William Berczy was born Johann Albrecht Ulrich Moll in Wallerstein, Germany in 1744 (Markham Public Libraries 2008). He moved to Vienna, Austria at the age of eighteen, and afterwards he went on to study art at the University of Leipzig in Saxony, where he was likely a pupil of the neoclassical painter Adam Friedrich Oeser (Murray, MSN Encarta 2008).

Following the completion of his education, Berczy became an art dealer and a professional portrait painter in Switzerland and in Florence and Naples at the Hapsburg courts (National Gallery of Canada/Cybermuse 2008). He later moved to England to continue his work, and it was while he was living there that he was contracted to recruit a group of German settlers to New York State (National Gallery of Canada/Cybermuse 2008). Two years later, in 1794, he led the group to Markham, Upper Canada and settled in York (Murray, MSN Encarta 2008); this was done in the effort to take advantage of the land-grant offer from Governor Simcoe (Hudson's Bay Company 2008). From that point on, Berczy would consider himself a Canadian (Shipton, The Canadian Encyclopedia 2008).

Berczy lived in York (modern-day Toronto) for a short period, and then he moved to Quebec where he would live and work in Montreal and Quebec City; it was here where he was able to rely exclusively upon painting for making a living, and he painted a vast number of group and individual portraits (MacDonald 2002). In addition to painting portraits, he was also involved in architectural work and church decoration, including the design of the Montreal Christ Church in 1803 (Shipton, The Canadian Encyclopedia 2008).

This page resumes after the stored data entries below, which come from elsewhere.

Calculated properties

crystal & space group & system & method & remark & result \\
\hline
Ti4MoC4(100) surface & I4/m & 13.5 Å thick & DFT (r2SCAN) & - & mean distance to the nearest neighbour 2.041 Å; distance between the film's outermost nuclei 12.90 Å; shortest distance between two atoms 1.940 Å \\
Sr4FeSbO8 & Cmmm & As replacing O (As(O)) (next to 1 Fe), sublattice concentration 1/16 & B3PW91 & not the ground state & calculated widest gap near the Fermi level 1.727 eV; calculated gap between filled and empty levels 1.727 eV; net spin moment of the cell 9 μB; largest spin moment on one atom 4.126 μB \\
CrMo3C2 & Fmm2 & - & DFT (PBEsol) & - & density of states within about 0.4 eV of the Fermi level 0.721 states/eV per atom; energy of mixing from Cr2C and Mo2C in the I4/mcm structure 49.94 meV/atom \\
MgCdS2(100) surface & Pna2_1 & 7.1 Å thick & HSEsol & - & calculated band gap 3.36 eV \\
Ir3Co & Pmmm & - & DFT (PBEsol) & - & density of states within about 0.4 eV of the Fermi level 1.120 states/eV per atom; spin polarisation near the Fermi level -6.53 %; largest spin moment on one atom 1.197 μB \\
CsCl-type VRu & - & In replacing vanadium (In(V)), dopant: In, 25% & hybrid DFT (HSE06) & - & density of states within about 0.4 eV of the Fermi level 0.354 states/eV per atom; spin polarisation near the Fermi level 66.58 %; net spin moment of the cell 2.09 μB; largest spin moment on one atom 1.344 μB \\
Ta2Nb9 & C2/m & - & DFT (r2SCAN) & - & shortest distance between two atoms 2.831 Å \\
Y8Si3Ge5O28 & P1 & - & SevenNet-0+D3(BJ) (machine-learned potential) & - & energy of formation -2.94 eV/atom \\
MgZr & P4/nmm & (100) surface, 9.2 Å film & DFT (r2SCAN) & - & density of states within about 0.2 eV of the Fermi level 1.010 states/eV per atom \\
BaTi2AlO6 & Cm & neutral vacant Ti site (Va(Ti)) (6-fold site), 30-atom host supercell & r2SCAN+rVV10 & doubtful: the cell, or its vacuum, may be too small for this result & largest spin moment on one atom 0.465 μB \\
Cd2HgC3N6 & C2/m & - & hybrid DFT (HSE06) & - & calculated band gap 2.48 eV \\
Zr3TaC2N2 & R-3m & - & DFT (r2SCAN) & - & density of states within about 0.4 eV of the Fermi level 0.291 states/eV per atom \\
CaCu2Al & R-3m & neutral H interstitial, 32-atom cell & hybrid DFT (HSE06) & - & density of states within about 0.4 eV of the Fermi level 0.343 states/eV per atom \\
Ir5Rh4 & I4/mmm & (001) surface, 3.8 Å film & vdW-DF & doubtful: it includes the strain energy of another functional's geometry & surface energy 2.59 J/m2 \\
Ag5F6(010) surface & C2/m & 9.7 Å thick & DFT (PBEsol) & - & density of states within about 0.2 eV of the Fermi level 0.549 states/eV per atom \\
Ni2CuIn2(11-20) surface & P3m1 & 6.3 Å thick & hybrid DFT (HSE06) & doubtful: it includes the strain energy of another functional's geometry & surface energy 1.12 J/m2 \\
Ta3GaC2 & P6_3/mmc & - & r2SCAN+SOC & - & density of states within about 0.4 eV of the Fermi level 0.204 states/eV per atom \\
Fe6CoGe & R-3m & Al replacing Fe (Al(Fe)) (next to 3 Co, 10 Fe and 1 Ge), sublattice concentration 1/24 & DFT (PBEsol) & - & substitution energy -0.69 eV \\
lutetium oxide(0001) surface & R-3c & 9.8 Å thick & hybrid DFT (HSE06) & - & mean distance to the nearest neighbour 2.122 Å; distance between the film's outermost nuclei 8.549 Å; shortest distance between two atoms 2.018 Å \\
Ti2Co3Al2 & R3m & - & EAM (force field) & doubtful: it relaxed to a cell whose proportions differ from the given one's by over 8% & volume 14.5 Å³/atom \\
MgSbSe2Br & C2/m & - & WC & - & calculated smallest direct gap 1.595 eV \\
Sc4Ag2InAl & R-3m & - & DFT (LDA) & - & density of states within about 0.2 eV of the Fermi level 0.892 states/eV per atom \\
Rb2CuTaS4 & Fddd & (100) surface, 4.1 Å film & DFT (r2SCAN) & - & mean distance to the nearest neighbour 2.503 Å; distance between the film's outermost nuclei 3.839 Å; shortest distance between two atoms 2.112 Å \\
cubic perovskite BaMoO3 & - & - & TM & - & density of states within about 0.4 eV of the Fermi level 0.393 states/eV per atom \\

Berczy was influenced by several painters, including Johann Zoffany, a German-born British artist who painted group portraits in a similar style to Hogarth and Devis (MacDonald 2002). These artists were known for the construction of portraits in the 'conversation piece' style, and this influence can be seen in Woolsey's group portraits (such as 'The Woolsey Family' and 'William McGillivray and His Family'). All of his works display his European background and classical training in terms of their composition and the style in which they are rendered.